ReiserFS is the latest file system
supported by Red Hat Linux. ReiserFS is a journaling file system, much like ext3
but supports additional features. The ReiserFS file system supports a maximum
partition size of 16 TB and a maximum file size of 8 TB per file. For block
sizes, the ReiserFS file system supports only a 4-KB block size, which is
optimal for applications that leverage files of 4 KB or smaller. Some database
applications do not support the ReiserFS file system, which may be a concern
when large file support must exceed the 2-TB limit of the ext2 and ext3 file
systems.
The differences in file system
limitations across several operating system vendors are illustrated in Table 2-5.
Table 2-5. File System Differences
| File System |
Maximum File Size |
Maximum Volume Size |
Block Journaling |
Meta-Data Journaling |
| ext2(1-KB block) |
16 GB |
2048 GB |
No |
No |
| ext2(2-KB block) |
256 GB |
2048 GB |
No |
No |
| ext2(4-KB block) |
2048 GB |
2048 GB |
No |
No |
| ext2(8-KB block) |
2048 GB |
2048 GB |
No |
No |
| ext3(1-KB block) |
16 GB |
2048 GB |
Yes |
Yes |
| ext3(2-KB block) |
256 GB |
2048 GB |
Yes |
Yes |
| ext3(4-KB block) |
2048 GB |
2048 GB |
Yes |
Yes |
| Ext3(8-KB block) |
2048 GB |
2048 GB |
Yes |
Yes |
| ReiserFS 3.6 |
17 TB |
17 TB |
Yes |
Yes |
| NTFS(4-KB block) |
16 TB |
16 TB |
No |
Yes |
| NTFS(64-KB block) |
16 TB |
256 TB |
No |
Yes |
| NTFS(dynamic volume) |
16 TB |
64 TB |
No |
Yes |
| JFS(512-KB block) |
8 EB |
512 TB |
Yes |
No |
| JFS(4-KB block) |
8 EB |
4 PB |
Yes |
No |
The Reiser4 file
system, which has not yet been merged into the Linux operating system, has added
some unique enhancements to the Linux file system. Disk block sharing allows a
block that may not have been completely filled to share space with other files.
Block sharing will allow for significantly better disk space utilization.
Reiser4 also introduces a new concept of journaling, termed the wandering log. Wandering logs
change the method of the initial write of file data during the journaling
process, allowing data to be written anywhere in the data portion of the disk.
If data is written throughout the disk, data defragmentation may be required to
optimize the Reiser4 file system. The Reiser4 file system is too new to be
supported by major application vendors and will require support of the Linux
kernel prior to becoming supported by application vendors.
Some database applications require
an alternative to traditional disk partitions that use a formatted file system.

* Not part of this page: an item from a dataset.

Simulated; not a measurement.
{"formula": "Ba3Au9Sn2", "space_group": "Immm", "property": "Mössbauer parameters", "of": {"nucleus": "119Sn"}, "method": {"name": "r²SCAN", "program": "dft", "known_error": "In our tests its isomer shifts missed 27 measured ones by 0.12 mm/s on average, and its splittings were typically a quarter off, and too large for tin(II)."}, "notes": ["The parameters are for atoms at rest. Velocities are for the γ ray of 23.87 keV. The splitting has the sign of eQVzz, for the excited level's tabulated quadrupole moment Q of −132 mb (Stone, IAEA, INDC(NDS)-0833, 2021).", "The isomer shift is against CaSnO₃ or SnO₂, from the density at the nucleus by a straight line that is fitted to the measured shifts of 27 sites. How well it ranks similar crystals hasn't been tested.", "Spin–orbit coupling is left out, which can move the gradients at and beside Au and Sn. In our tests it moved some heavy elements' by next to nothing, and Bi's in Bi₂Se₃ by over half."], "values": {"sites": {"Sn": {"isomer_shift_mm_per_s": 2.41, "quadrupole_splitting_mm_per_s": 0.62, "Vzz_1e21_V_per_m2": -6.81, "asymmetry": 0.8, "Vzz_axis": "along c"}}}, "structure": {"cell": {"a": 4.812, "b": 9.873, "c": 14.528}, "sites": [["Ba", "2a", 0, 0, 0], ["Ba", "4i", 0, 0, 0.2858], ["Au", "2d", 0.5, 0, 0.5], ["Au", "8l", 0, 0.2871, 0.1361], ["Au", "8l", 0, 0.3596, 0.3462], ["Sn", "4h", 0, 0.1813, 0.5]], "relaxed_in": "r²SCAN", "starting_structure": "a calculated one from the Alexandria database"}, "ground_state": {"method": "r²SCAN", "program": "dft", "energy_above_hull_meV_per_atom": 57, "magnetic_order": "none"}, "notes_on_the_results": {"notes": ["By Löwdin's projections, Sn's valence shell holds 1.63 s and 2.74 p electrons, of which the p orbital along the axis of Vzz holds 0.97 electrons, and the two across it 0.88 each on average. These counts move charge from anions to cations, so they compare only between sites with like neighbours, and to about 0.03 electron. In our tests an imbalance of under 0.2 electron followed the gradient poorly. In a few test crystals an s electron was worth about +3.6 mm/s of shift, and a p electron −0.4."]}, "run_times": {"this_property": ["r²SCAN single point with electric field gradients, 2 runs (14 atoms): 15 s (288 k-points) and 21 s (640 k-points) on 16 vCPUs.", "r²SCAN single point (14 atoms, 288 k-points): 17 s on 16 vCPUs (AMD EPYC).", "Together these used 14 vCPU-minutes."]}}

These applications use raw I/O disks or raw partitions. Eliminating the
traditional barriers of file systems, raw I/O is written to a specific disk,
array, or host. When using raw I/O, the application does not allow for the same
type of disk administration as a traditional operating system managed partition,
and is commonly managed by the database application. Raw I/O partitions are
commonly faster than operating system formatted partitions, because there is
less operating system overhead managing the raw partitions or disks. Raw I/O
partitions are typically specified as a requirement by the application, and not
the operating system. Management of the data that resides in the raw I/O
partition is commonly a function of the database application.